Partition Evolution¶
Iceberg supports partition evolution — changing the partition layout of a table without rewriting existing data. New data is written with the new partition scheme while old data retains its original partitioning.
Get Current Partition Spec¶
Returns:
{
"success": True,
"table": "drls.db.events",
"partition_fields": [
{"field": "ts", "transform": "day"},
]
}
Add Partition Field¶
Add a new partition field with an optional transform:
from drls.iceberg import add_partition_field
# Identity partition (no transform)
add_partition_field(spark, "drls.db.events", field="region")
# With transform
add_partition_field(spark, "drls.db.events", field="ts", transform="month")
Parameters:
| Parameter | Type | Required | Description |
|---|---|---|---|
spark |
SparkSession |
Yes | Active Spark session |
table |
str |
Yes | Fully qualified table name |
field |
str |
Yes | Column name to partition by |
transform |
str \| None |
No | Partition transform (see below) |
Supported Transforms¶
| Transform | Description | Example |
|---|---|---|
year |
Extract year from timestamp/date | year(ts) |
month |
Extract month from timestamp/date | month(ts) |
day |
Extract day from timestamp/date | day(ts) |
hour |
Extract hour from timestamp | hour(ts) |
bucket[N] |
Hash into N buckets | bucket[16](id) |
truncate[N] |
Truncate to width N | truncate[4](name) |
| (none) | Identity (use column value as-is) | region |
Drop Partition Field¶
Remove a partition field:
from drls.iceberg import drop_partition_field
drop_partition_field(spark, "drls.db.events", field="region")

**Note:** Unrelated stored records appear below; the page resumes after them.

Estimates from a network trained on simulations for real and hypothetical materials:

Calculations on Sc₃TaN(1 3 0) (Cmcm) with ML-DFT (r2SCAN) yield a work function φ of 3.43 eV. With ML-DFT (r2SCAN), we obtain for silver containing dissolved zirconium at 650 kelvin a grain boundary segregation free energy of -0.14 eV. Calculations on CuPS₄ (C2/c) with ML-r²SCAN+rVV10 yield a bulk modulus B0 of 15.9 GPa. With ML-DFT (r2SCAN), we obtain for the Mn–W antisite pair in WCr₂MnAl₂ (P4mm) (charge: 0) a formation energy of a close antisite pair of -0.38 eV.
Output of a DFT surrogate for materials that may not exist (not calculations)

ML-r²SCAN+rVV10 on a learned potential's paths run on CuSe (space group R3m), copper vacancy hopping, ion charge: 2, path: the easiest finished: migration energy barrier = 0.5 eV
ML-r²SCAN on a learned potential's paths run on ordered Ga0.5Al0.5N (space group Pna2_1), aluminum vacancy hopping, ion charge: 3, path: the easiest finished: migration energy barrier = 2.4 eV
ML-HSE06 on a learned potential's paths run on ordered In0.6Al0.4N (space group Pna2_1), nitrogen hopping between interstitial positions, path: the easiest finished: migration energy barrier = 1.6 eV
ML-HSE06 on a learned potential's paths run on GeO12Sr4Ti3 (space group I4mm), strontium hopping between interstitial positions, ion charge: 2, path: the easiest finished: migration energy barrier = 0.6 eV
ML-r²SCAN+rVV10 on a learned potential's paths run on Sn (space group R-3m), Sn migration by the vacancy mechanism, path: the easiest finished: migration energy barrier = 0.1 eV
ML-r²SCAN on a learned potential's paths run on N2SZn (space group Pna2_1), zinc vacancy hopping, ion charge: 2, path: the easiest finished: migration energy barrier = 0.9 eV
ML-r²SCAN on a learned potential's paths run on AgGaS2 (space group I-42d), Ag migration by the vacancy mechanism, charge: 1, path: the easiest finished: migration energy barrier = 0.5 eV
ML-r²SCAN on a learned potential's paths run on Ir7V (space group Fm-3m), iridium vacancy hopping, path: the easiest finished: migration energy barrier = 2.5 eV
ML-r²SCAN on a learned potential's paths run on Cu6Pb5 (space group C2/c), copper vacancy hopping, path: the easiest finished: migration energy barrier = 0.7 eV
ML-r²SCAN on a learned potential's paths run on Ti4CO3 (space group Pm-3m), O migration by the vacancy mechanism, path: the easiest finished: migration energy barrier = 2.3 eV
ML-r²SCAN on a learned potential's paths run on N2SiZn (space group Pna2_1), zinc hopping between interstitial positions, ion charge: 2, path: the easiest finished: migration energy barrier = 0.2 eV
ML-r²SCAN on a learned potential's paths run on NiPd4 (space group I4/m), palladium vacancy hopping, path: the easiest finished: migration energy barrier = 0.8 eV
ML-r²SCAN on a learned potential's paths run on AsInS4 (space group I-4), indium vacancy hopping, ion charge: 1, path: the easiest finished: migration energy barrier = 1.0 eV
ML-r²SCAN on a learned potential's paths run on Au6HfSc5 (space group Immm), gold vacancy hopping, path: the easiest finished: migration energy barrier = 1.2 eV
ML-r²SCAN+rVV10 on a learned potential's paths run on CsGa11Sb12 (space group C2), cesium vacancy hopping, ion charge: 3, path: the easiest finished: migration energy barrier = 1.6 eV
ML-r²SCAN+rVV10 on a learned potential's paths run on Ge2MgS4Te (space group P1), magnesium vacancy hopping, ion charge: 2, path: the easiest finished: migration energy barrier = 0.9 eV
ML-r²SCAN on a learned potential's paths run on NZn3 (space group Pm-3m), zinc hopping between interstitial positions, ion charge: 1, path: the easiest finished: migration energy barrier = 0.4 eV
ML-r²SCAN+rVV10 on a learned potential's paths run on Ag47InS24 (space group P2/m), silver vacancy hopping, ion charge: 1, path: the easiest finished: migration energy barrier = 0.3 eV
ML-HSE06 on a learned potential's paths run on Li8Ni3O6Se9Ti3 (space group P2_1/c), nickel vacancy hopping, ion charge: 2, path: the easiest finished: migration energy barrier = 0.9 eV
ML-r²SCAN on a learned potential's paths run on Er3N3W (space group P4/nmm), nitrogen vacancy hopping, path: the easiest finished: migration energy barrier = 3.0 eV
ML-r²SCAN+U on a learned potential's paths run on Ba3LaMn2O12W2 (space group P1), oxygen vacancy hopping, ion charge: -2, path: the easiest finished: migration energy barrier = 1.1 eV
ML-HSE06 on a learned potential's paths run on cubic Lu2O3, oxygen vacancy hopping, ion charge: -2, path: the easiest finished: migration energy barrier = 1.1 eV
ML-r²SCAN on a learned potential's paths run on MgO, oxygen vacancy hopping, ion charge: -2, path: the easiest finished: migration energy barrier = 2.4 eV
ML-HSE06 on a learned potential's paths run on LaAlO3 (space group Pm-3m), O migration by the vacancy mechanism, charge: -2, path: the easiest finished: migration energy barrier = 0.6 eV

# Predictions of a model fitted to DFT for possibly hypothetical materials (not calculations)

With ML-r²SCAN+U, we obtain for WNiSiO6 (C2, No. 5) a phonon free energy at 298 K of 61 meV atom⁻¹.
Calculations on BaNb4O6(001) on a LiF(100) substrate with ML-r²SCAN+rVV10 yield an interface dipole (ID) of 0.36 eV.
{"formula": "InGaAs (In content 43.75%)/In0.1875Al0.8125As0.75Sb0.25 (substrate: AlAs0.375Sb0.625(001))", "xc": "ML-HSE06 + SOC", "remark": "this method failed a lab check", "valence band offset ΔE_v (positive if lower in In0.1875Al0.8125As0.75Sb0.25) [eV]": 0.18}
{"formula": "hafnium thorium carbide (Hf4Th2C5)", "sg": "C2/m", "xc": "ML-PBEsol", "shear modulus [GPa]": 115}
indium orthovanadate (InVO4) (space group P-1), (120) face by ML-r²SCAN+rVV10 → ionization potential (IP) 7.4 eV
ordered Ga0.5In0.5P(112) slab (space group P-4m2) by ML-r2SCAN → ionization potential (IP) 5.4 eV
Ba9Bi2Te6(0001) slab (space group P-3m1) by ML-r²SCAN+rVV10 → ionization potential (IP) 2.7 eV
Ba2CdTe3(031) slab (space group Pnma) by ML-r²SCAN+rVV10 → ionization potential (IP) 4.6 eV
hafnium(IV) oxide (HfO2) (space group P4_2/mnm), (100) face by ML-r²SCAN+rVV10 → ionization potential (IP) 7.9 eV
Mg3Ge5Re4O6N10 (space group R3m), (11-20) surface by ML-r2SCAN → ionization potential (IP) 5.1 eV
sodium triniobate (NaNb3O8) (space group P2_1/c), (111) face by ML-r2SCAN → ionization potential (IP) 7.6 eV
DyNiSb(110) slab (space group F-43m) by ML-r2SCAN (remark: 4f levels left out) → ionization potential (IP) 3.7 eV
HoBeO(AsO4) (space group P2_1/c), (10-2) face by ML-r2SCAN (remark: 4f levels left out) → ionization potential (IP) 7.2 eV
RbAg(NO3)2 (space group P21/c), (001) surface by ML-r2SCAN → ionization potential (IP) 6.0 eV
yttrium orthoarsenate (YAsO4) (space group P2_1/c), (001) face by ML-r²SCAN+rVV10 → ionization potential (IP) 7.8 eV
Al2CS(116) slab (space group I-42d) by ML-r2SCAN → ionization potential (IP) 5.1 eV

Output of a DFT surrogate (not calculations).

Within ML-r2SCAN+rVV10, the BN(0001) (P6$_{3}$/mmc)/SrMg(100) (Pm-3m) interface (remark: this method failed a lab check) is found to have a W$_{sep}$ of 0.4 J/m².

amorphous Zn49Si27Te24 was studied in ML-r2SCAN with HSE06's shift (remark: a learned potential made the glass; this method failed a lab check), where its predicted optical band gap E$_{g}$ from the Tauc plot equals 1.3 eV.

# Neural-network predictions for known or invented materials (not first-principles results)

## Ba2CoCuP2 (P2/m)
ML-HSE06 hybrid DFT results
predicted E_gap: 0.0 eV

## Ag5BaSbO6 (P-31c)
ML-HSE06 hybrid DFT results
predicted E_gap: 1.5 eV

## gamma-lithium beryllium silicate
ML-HSE06 hybrid DFT results
predicted E_gap: 7.7 eV

## Ca10O(PO4)6 (I-4)
ML-HSE06 hybrid DFT results
predicted E_gap: 5.9 eV

## Ge3TeS2 (P41)
ML-HSE06 hybrid DFT results
predicted E_gap: 1.2 eV

## RbLi6SbO6 (R-3m)
ML-HSE06 hybrid DFT results
predicted E_gap: 5.0 eV

## Cr2GeSb4O13 (Cc)
ML-HSE06 hybrid DFT results
predicted E_gap: 2.3 eV

## Ag4SnGe3P4H12Cl8Br4 (P1)
ML-HSEsol results
predicted E_gap: 2.9 eV

## Ca2AsI (Fd-3m)
ML-HSE06 hybrid DFT results
predicted E_gap: 2.3 eV

## Y2Co3Si5 (Ibam)
ML-HSE06 hybrid DFT results
predicted E_gap: 0.0 eV

## BaMgGe2WO7 (R-3m)
ML-HSE06 hybrid DFT results
predicted E_gap: 3.1 eV

## Zn4BeO5 (Cmc21)
ML-HSE06 hybrid DFT results
predicted E_gap: 3.3 eV

## Ca3SiAsP2 (C2/c)
ML-HSE06 hybrid DFT results
predicted E_gap: 1.5 eV

## TiAs4S12 (P21/c)
ML-GW (G₀W₀@r²SCAN) results
predicted E_gap: 2.4 eV

## Ba2MoO5 (C2/m)
ML-HSE06 hybrid DFT results
predicted E_gap: 3.7 eV

## Na2SnBr6 (P-31m)
ML-HSE06 hybrid DFT results
predicted E_gap: 3.0 eV

## LiInCl5O2F5 (C2)
ML-HSE06+D3 results
predicted E_gap: 3.5 eV

## Ba7SnSi12O32 (Cm)
ML-HSE06 hybrid DFT results
predicted E_gap: 4.9 eV

## Tl4Cu9Sn3Rh3Se17 (Amm2)
ML-HSE06+D3 results
predicted E_gap: 0.6 eV

## MgZn2WO6 (R3)
ML-HSE06 hybrid DFT results
predicted E_gap: 4.3 eV

## KMnO2 (Cmcm)
ML-GW (G₀W₀@r²SCAN) results
predicted E_gap: 3.9 eV

## NaAuCeSe3 (I4/mmm)
ML-HSE06 hybrid DFT results
predicted E_gap: 0.9 eV

## Hf8Ge15MoO48 (P1)
ML-HSE06 hybrid DFT results
predicted E_gap: 2.8 eV

## Sn3P4 (I-42m)
ML-DD-RSH-CAM with spin-orbit coupling results
predicted E_gap: 1.1 eV

## Sr2OIF (Cc)
ML-HSE06 hybrid DFT results
predicted E_gap: 4.6 eV

## Mg4TeS3 (Pmn21)
ML-HSE06 hybrid DFT results
predicted E_gap: 3.8 eV

## BaCa3Mg8Te12 (I4/mmm)
ML-HSE06 hybrid DFT results
predicted E_gap: 1.8 eV

## BaSrScSiN4 (P-1)
ML-GW (G₀W₀@r²SCAN) results
predicted E_gap: 2.2 eV

## NaSi2P3 (Cmc21)
an ML model of an optimally tuned hybrid with spin-orbit coupling results
predicted E_gap: 2.2 eV

## CsSbSe3 (P21)
ML-HSE06 hybrid DFT results
predicted E_gap: 1.9 eV

## Tl3VSe4 (I-43m)
ML-DD-r²SCANH with spin-orbit coupling results
predicted E_gap: 2.2 eV

## CrTi2S6 (C2/m)
ML-HSE06 hybrid DFT results
predicted E_gap: 0.0 eV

Estimates, from a fitted model

# ML-estimated bulk modulus [GPa]; ML-estimated average volume per atom [Å³/atom]; ML-estimated melting point [K]; ML-estimated highest optical mode frequency [cm⁻¹]
Cr4O5 is 170 9.9 2100 618
manganese indium oxide (Mn0.96In2.04O4) is 160 13.0 2000 621
cubic erbium ruthenium selenide (Er2Ru2Se7) (Fd-3m) is 90 21 1500 250
hexagonal titanium iron ruthenium carbide (Ti3Fe1.045Ru0.055C1.8) (P6_3/mmc) is 190 11.9 2100 635
LaCI is 33 28 1400 1304
intermetallic NiAg7 is 110 16.3 1200 194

Machine-learning estimates for possibly hypothetical materials (not simulated directly).

- CoFe20Y2B6 (Fm-3m): ML-DFT-r2SCAN lightness in the CIE L*a*b* color space 79
- OsFe15Ga2Ti12 (F222): ML-DFT-r2SCAN lightness in the CIE L*a*b* color space 80
- Y6Ru5Rh (Immm): ML-DFT-r2SCAN lightness in the CIE L*a*b* color space 71
- ordered Hf2.5Zr1.5Nb35Ag (P2221): ML-DFT-r2SCAN lightness in the CIE L*a*b* color space 79
- Rh4Ti3Sc (R-3m): ML-DFT-r2SCAN lightness in the CIE L*a*b* color space 74
- Au8Pd6Ag3Ga (P4mm): ML-DFT-r2SCAN lightness in the CIE L*a*b* color space 81
- Ca2Pt6ZnB (R-3m): ML-DFT-r2SCAN lightness in the CIE L*a*b* color space 80
- CoMoAs2 (P63/mmc): ML-DFT-r2SCAN lightness in the CIE L*a*b* color space 75
- V4TaCoLu2 (Amm2): ML-DFT-r2SCAN lightness in the CIE L*a*b* color space 80
- YRu5Ta2 (Pbam): ML-DFT-r2SCAN lightness in the CIE L*a*b* color space 79
- Au5CoLa (P4/mmm): ML-DFT-r2SCAN lightness in the CIE L*a*b* color space 80
- Zn6AgLa2 (Fm-3m): ML-DFT-r2SCAN lightness in the CIE L*a*b* color space 85
- Hg2Sc5B8 (Immm): ML-DFT-r2SCAN lightness in the CIE L*a*b* color space 73
- Pd5Ge (Cmmm): ML-DFT-r2SCAN lightness in the CIE L*a*b* color space 83
- Ba4Ag2In (R3c): ML-DFT-r2SCAN lightness in the CIE L*a*b* color space 74
- Ca8Al28Ga4Fe7Cu (Pmma): ML-DFT-r2SCAN lightness in the CIE L*a*b* color space 78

Values estimated by a neural network for known or invented materials.

Calculations on 44.7SiO2–30.2ZrO2–11.7B2O3–13.4SrO glass (mol%) with ML-r2SCAN+rVV10 (remark: a learned potential made the glass) yield a material density of 3.37 g/cm³.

## C2SnO5 (space group Cmcm)
ML-hybrid DFT (HSE06) results
real part of the refractive index: 1.7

Compound; Space group; System; Method; Remark; Result
Ba2HgUO6; P212121; -; ML-r2SCAN; without LO-TO splitting; highest-frequency Γ mode without LO–TO splitting 737 cm⁻¹
K3OsNb2O9; P-3m1; Nb vacancy, in the growth that favours it most; ML-r2SCAN with HSE06 band edges; further charges may be stable; formation energy for EF in the middle of the band gap 3.7 eV
SnO2–Ga2O3–WO3 glass (81.3 mol% SnO2, 9.9 mol% Ga2O3, 8.8 mol% WO3); -; -; ML-r2SCAN; a learned potential made the glass; εs 14
Ba4BeS5; I-4; -; ML-r2SCAN, quasi-harmonic to first order; -; r²SCAN orientation-averaged coefficient of linear thermal expansion at 300 K 15 10⁻⁶/K
RbAl3P6O20 (110) surface; C2221; from the bulk band edges; ML-HSE06; -; valence band maximum below the vacuum level 9.1 eV
GeO2–Al2O3 glass (70.1 mol% GeO2, 29.9 mol% Al2O3); -; -; ML-r2SCAN+rVV10; a learned potential made the glass; Young's modulus (Y) 93 GPa
LiNbWO6; P31m; neutral O vacancy, O-rich; ML-r2SCAN; -; E_form 5.1 eV
Ti25Mo5N29 (100) surface; P4; -; ML-r2SCAN; -; E_surf 1.7 J m⁻²
amorphous La75Hf19Zr6 oxide; -; -; ML-r2SCAN with HSE06's shift; "a learned potential made the glass; this method failed a lab check"; estimated optical band gap (Tauc) 5.1 eV
InVO4; C2/m; neutral vacant indium site, In-rich growth conditions; ML-r2SCAN; -; E_form 8.3 eV
TiPtSn(100) (F-43m) on top of BaTiO3(100) (P4mm), coincidence cell 3; -; -; ML-r2SCAN+rVV10; this method failed a lab check; ideal work of separation (W_sep) 1.5 J m⁻²
La15Ge30Se55 glass (at.%); -; -; ML-r2SCAN with HSE06's shift; "a learned potential made the glass; this method failed a lab check"; estimated optical band gap (Tauc) 1.7 eV
MgZnHgSeS2; P-1; -; ML-r2SCAN; without LO-TO splitting; highest-frequency Γ mode without LO–TO splitting 350 cm⁻¹
amorphous SiO2–HfO2 dielectric stack incorporating a layer of Sc–Pb–O with cation fractions of 75% Sc and 25% Pb; -; -; ML-r2SCAN; "a learned potential made the glass; this method failed a lab check; the HfO2 is largely crystalline"; shift in threshold voltage -0.34 V
Ba2Si5N8; Pmn21; interstitial hydrogen; an ML model of the study of a defect (r2SCAN, against HSE06's band edges); further charges may be stable; mid-gap defect formation energy in the most favourable chemical-potential limit 1.3 eV
amorphous Si71Mg16Sr13 oxide; -; -; ML-r2SCAN; a learned potential made the glass; εs 6.0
# Properties predicted by machine learning

According to ML-r2SCAN meta-GGA, La7InNb24O72 in P1 has an energy of formation of -3.06 eV per atom.
According to ML-r2SCAN+U, BaBiFe7LaO13 in P2_1, no. 4 has a mean electron mass of 13.5 electron masses.
According to ML-r2SCAN with HSE06's shift, amorphous Ta63Si21Zr9Al7 oxide (remark: a learned potential made the glass; this method failed a lab check) has an estimated Tauc gap of 4.87 eV.
According to ML-r2SCAN meta-GGA, the (011) facet of Ag2F5Y in Pnma, no. 62 has a surface energy of 0.51 J/m².
According to an ML model of a learned potential, amorphous Ge9Si8Se83 has a density of 3.78 g/cm³.
At the ML-r2SCAN+rVV10 level, the N-terminated tungsten carbide-structured TaN (10−12)/Rh (111) interface (remark: this method failed a lab check) shows a work of separation of 2.77 J/m².
According to ML-r2SCAN+rVV10, CsHf2SeTe3 in R-3m, no. 166 has a plasma frequency of 2.43 eV.
According to ML-r2SCAN meta-GGA, BaS7Te2 in I4_1/amd, no. 141 has an electronic permittivity of 6.23.
At the ML-r2SCAN meta-GGA level, non-crystalline SiO2/WO3/In2O3-doped SnO2 (10.4 mol% SiO2, 5.2 mol% WO3 and 4.2 mol% In2O3) (remark: a learned potential made the glass) shows a static dielectric constant of 13.8.
At the ML-r2SCAN meta-GGA level, Sr6Pt11Sn12 in Ibam shows a bulk modulus of 92 GPa.
According to ML-DFT (PBEsol), Mn5Si3 in Cm, no. 8 has an energy of formation of -0.35 eV per atom.
At the ML-r2SCAN meta-GGA level, Ba4FeO8Ta in P2_1, no. 4 shows a mean electron mass of 8.9 electron masses.
According to ML-r2SCAN meta-GGA, AlNbO4 in P43212 (temperature: 300) has a mean lattice thermal conductivity with one isotope of each element at 300 K by the Boltzmann equation in r2SCAN of 6.1 W/(m K).
At the ML-r2SCAN meta-GGA level, amorphous SiO2/HfO2 with an oxide layer of 75% Y and 25% Gd (remark: a learned potential made the glass; this method failed a lab check; the HfO2 is largely crystalline) shows a threshold shift of -0.410 V.
According to ML-r2SCAN+rVV10, BaCrLaS2Se3 in R-3m, no. 166 has an energy of formation of -1.61 eV per atom.
According to ML-r2SCAN meta-GGA, Al4Ga2O9 in Pbam, no. 55 (for T = 300 K) has an isotopically pure lattice thermal conductivity of 16.8 W/(m K).
According to ML-r2SCAN meta-GGA, non-crystalline SiO2-MgO-TiO2 (molar ratio 60:34:6) (remark: a learned potential made the glass) has an estimated gap with tail states of 3.29 eV.
According to an ML model of a dielectric-dependent hybrid+SOC, the SrxPb1−xGeO3 (x = 0.5)–KxNa1−xTaO3 (x = 0.5) heterointerface (substrate: SrTiO3(001)) (remark: this method failed a lab check) has a hole barrier from the first layer into the second of 1.02 eV.
At the ML-r2SCAN meta-GGA level, the (110) facet of α-gadolinium molybdate shows a surface energy of 0.60 J/m².
According to ML-r2SCAN+rVV10 with HSE06 band edges, a film of trigonal BiPO4 (0001) on orthorhombic LaInO3 (110), coincidence cell 2 has a valence offset (film less substrate) of -0.44 eV.
According to ML-r2SCAN meta-GGA, Si (001) with an OsO2 overlayer has an interface energy of -3.89 J/m².
At the ML-r2SCAN+rVV10 level, amorphous Al50Si28Ta22 oxynitride with 50% N (remark: a learned potential made the glass) shows a Young's modulus of 169 GPa.
According to ML-r2SCAN with HSE06 band edges, the Si vacancy (VSi) in ordered Sn0.9375Si0.0625S2 in R-3m, no. 166 (remark: further charges may be stable) has a transition level above valence band (+1/0) of 0.87 eV.
According to ML-r2SCAN+D3, non-crystalline Te41Si36Ge14Se9 (remark: a learned potential made the glass) has a formation energy of 0.00 eV/atom.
ML estimates for real and hypothetical materials (not simulated directly):

orthorhombic CaTiO₃ (010) grown on tetragonal AgGaS₂ (101) was studied in ML-r2SCAN+rVV10 with HSE06 band edges, where its valence offset (film less substrate) equals -2.0 eV.
Within ML-r2SCAN+rVV10 with HSE06 band edges, trigonal MgI₂ (0001) grown on tetragonal ZnGa₂Te₄ (100) is found to have a valence offset (film less substrate) of -0.9 eV.
cubic AgCl (100) grown on rhombohedral B (112̄0) was studied in ML-r2SCAN+rVV10 with HSE06 band edges, where its valence offset (film less substrate) equals -1.9 eV.
Within ML-r2SCAN+rVV10 with HSE06 band edges, cubic KMgF₃ (100) grown on trigonal Pr₂O₂Se (011̄1) (remark: 4f levels left out) is found to have a valence offset (film less substrate) of -4.7 eV.
cubic InSb (110) grown on cubic Ge (111), coincidence cell 3 was studied in ML-r2SCAN+rVV10 with HSE06 band edges, where its valence offset (film less substrate) equals -0.3 eV.
rhombohedral KYS₂ (101̄4) grown on hexagonal MoSe₂ (0001) was studied in ML-r2SCAN+rVV10 with HSE06 band edges, where its valence offset (film less substrate) equals -0.2 eV.
Within ML-r2SCAN+rVV10 with HSE06 band edges, cubic SrO (100) grown on tetragonal Sr₄As₂O (001) is found to have a valence offset (film less substrate) of -2.3 eV.
cubic SrZrO₃ (110) grown on cubic C (111), coincidence cell 2 was studied in ML-r2SCAN+rVV10 with HSE06 band edges, where its valence offset (film less substrate) equals -1.6 eV.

Q: What does ML-DFT-HSE06 give for MnSbSe2 in P2/c?
A: The predicted electronic band gap is 0.00 eV.

Task: estimate the ML-DFT-HSE06 result for Eu5O4(SO3)2Br3 in C2/m.
Answer: predicted electronic band gap 0.72 eV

formula	space group	functional	predicted band gap [eV]
NbNi4Be	I4/mmm	ML-r2SCAN meta-GGA	0.0
Co2In3Pd5Sr	Cm	ML-r2SCAN meta-GGA	0.0
NbO3Rb	Pnma	ML-r2SCAN meta-GGA	3.5
MoTa3W2	P4/mmm	ML-r2SCAN meta-GGA	0.0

Within ML-r2SCAN with HSE06 band edges, the Pd/H-terminated diamond(111) interface (remark: this method failed a lab check) is found to have an n-type Schottky barrier height of 4.70 eV.
Within ML-DFT (r2SCAN), Sc7FePt3Au2 (P4/mmm) is found to have an estimated electronic band gap of 0.00 eV.
C2H8INS (P2_1/c) was studied in ML-r2SCAN+rVV10, where its electron effective mass m* equals 1.80 mₑ.
Zr2TiS6 (P-62m) was studied in ML-r2SCAN+rVV10, where its electron effective mass m* equals 1.07 mₑ.
Within ML-r2SCAN+rVV10, TiN(001) on MoO2(100) (tugarinovite structure) (remark: this method failed a lab check) is found to have a work of interfacial separation per unit area of 1.55 J m-2.
Within ML-DFT (r2SCAN), EuThSi24Pt8 (R-3m) is found to have a ΔE_f of -0.43 eV/atom.
Within ML-r2SCAN with HSE06 band edges, CaSi2 on Ga2AsSb(001) (remark: this method failed a lab check) is found to have an n-type Schottky barrier height of -0.10 eV.
Mn2Co3IrGa2 (P-4m2) was studied in ML-DFT (r2SCAN), where its shear modulus G equals 96 GPa.
Within ML-hybrid DFT (HSE06), the (22-1) surface of LiBiO2 (C2/c) (from the bulk band edges) is found to have an ionisation energy of 5.07 eV.
Within ML-r2SCAN+U, CaCo3O7 (R-3) is found to have a bulk modulus B of 105 GPa.
monolayer antimonene on Pd(110) was studied in ML-r2SCAN+rVV10 with HSE06 band edges (remark: this method failed a lab check), where its n-type Schottky barrier height equals 1.03 eV.
Within ML-DFT (r2SCAN), non-crystalline Sn16Sb37Se47 (at.%) (remark: a learned potential made the glass) is found to have a zero-frequency dielectric constant of 36.8.
LaAlS3 (P2_1/m) was studied in ML-r2SCAN+rVV10, where its ΔE_f equals -1.88 eV/atom.
the PbTiO3/KxNa1−xTaO3 (x = 0.5) heterojunction on K0.5Ag0.5TaO3(001) was studied in an ML model of a dielectric-dependent hybrid+SOC (remark: this method failed a lab check), where its CBM of K0.5Na0.5TaO3 relative to PbTiO3 equals 0.29 eV.
Within ML-r2SCAN+rVV10 with HSE06 band edges, a Na2Te(111) (Fm-3m)/ZrSe2(0001) (P-3m1) stack is found to have a VBM of Na2Te relative to ZrSe2 of 0.40 eV.
Within ML-DFT (r2SCAN), Ti5CuSb2 (I4/mcm) is found to have a bulk modulus B of 125 GPa.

In2Co11Si36Ir30 (P3) by ML-r²SCAN → shear modulus 91 GPa
Bi3AsSe6 (No. 160) by ML-r2SCAN+rVV10 → shear modulus 18.9 GPa
Eu3(BO3)2 (C2/c) by ML-r²SCAN → shear modulus 36.3 GPa
ZnInSbO4 (Imma) by ML-r²SCAN → shear modulus 40.3 GPa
formula; symmetry; case; theory; remark; result
Ca4Nb2Se9; P21/c; -; ML-r2SCAN; -; static dielectric constant 27
NaCuF₃; #15; -; ML-r2SCAN; without LO-TO splitting; highest zone-center phonon frequency 519 cm-1
cubic Nb₃Al₂C(100) on fcc Rh(111); -; -; ML-r2SCAN+rVV10; this method failed a lab check; work of separation 4.8 J/m²
Ba₀.₅Pb₀.₅Hf₀.₇₅Ti₀.₂₅O₃/KTa₀.₅Nb₀.₅O₃ heterostructure on SrSnO₃(001); -; -; an ML model of a dielectric-dependent hybrid + SOC; this method failed a lab check; electron barrier from the first layer into the second -1.0 eV
AlTaO₄; #12; Hᵢ center; an ML model of the study of a defect (r2SCAN, against HSE06's band edges); further charges may be stable; defect's formation energy in mid-gap, under the growth that favours it 0.4 eV
SrCaCuO₃; #12; -; ML-r2SCAN and HSE06; -; electronic permittivity 4.2
amorphous Ge18S56Te26; -; -; ML-r2SCAN+rVV10; a learned potential made the glass; density 3.6 g/cm³
(B,La)Ox-inserted amorphous SiO₂/HfO₂ (inserted cations: 50% B, 50% La); -; -; ML-r2SCAN; "a learned potential made the glass; this method failed a lab check; the HfO2 is largely crystalline"; threshold shift -0.47 V
hexagonal BeO(11-20) on cuprite Cu₂O(110); -; -; ML-r2SCAN+rVV10; this method failed a lab check; work of separation 1.0 J/m²
Pd₃Mg/amorphous HfSiO₄ stack, with 2 interfacial O atoms per nm²; -; -; ML-r2SCAN; "a learned potential made the glass; this method failed a lab check"; effective work function 5.1 eV
La2YInC; P4/mmm; -; ML-r2SCAN; -; plasma frequency 1.5 eV
BiTeCl; P63mc; -; ML-r2SCAN; -; bulk modulus 17 GPa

# Drop a transformed partition
drop_partition_field(spark, "drls.db.events", field="ts", transform="month")
Note
Dropping a partition field does not rewrite existing data. Old files retain their original partitioning, while new files are written without the dropped partition.
Example: Evolving Partitions¶
import ray
import drls
from drls.iceberg import add_partition_field, drop_partition_field, get_partition_spec
ray.init()
spark = drls.init_spark("partition-demo", 1, 1, "512M",
iceberg_catalog="hadoop",
iceberg_warehouse="/tmp/warehouse")
spark.sql("""
CREATE TABLE drls.db.logs (
ts TIMESTAMP, level STRING, message STRING
) USING iceberg
""")
# Start with daily partitioning
add_partition_field(spark, "drls.db.logs", field="ts", transform="day")
# Later, switch to hourly for higher granularity
drop_partition_field(spark, "drls.db.logs", field="ts", transform="day")
add_partition_field(spark, "drls.db.logs", field="ts", transform="hour")
# Check the result
spec = get_partition_spec(spark, "drls.db.logs")
print(spec)
drls.stop_spark()
ray.shutdown()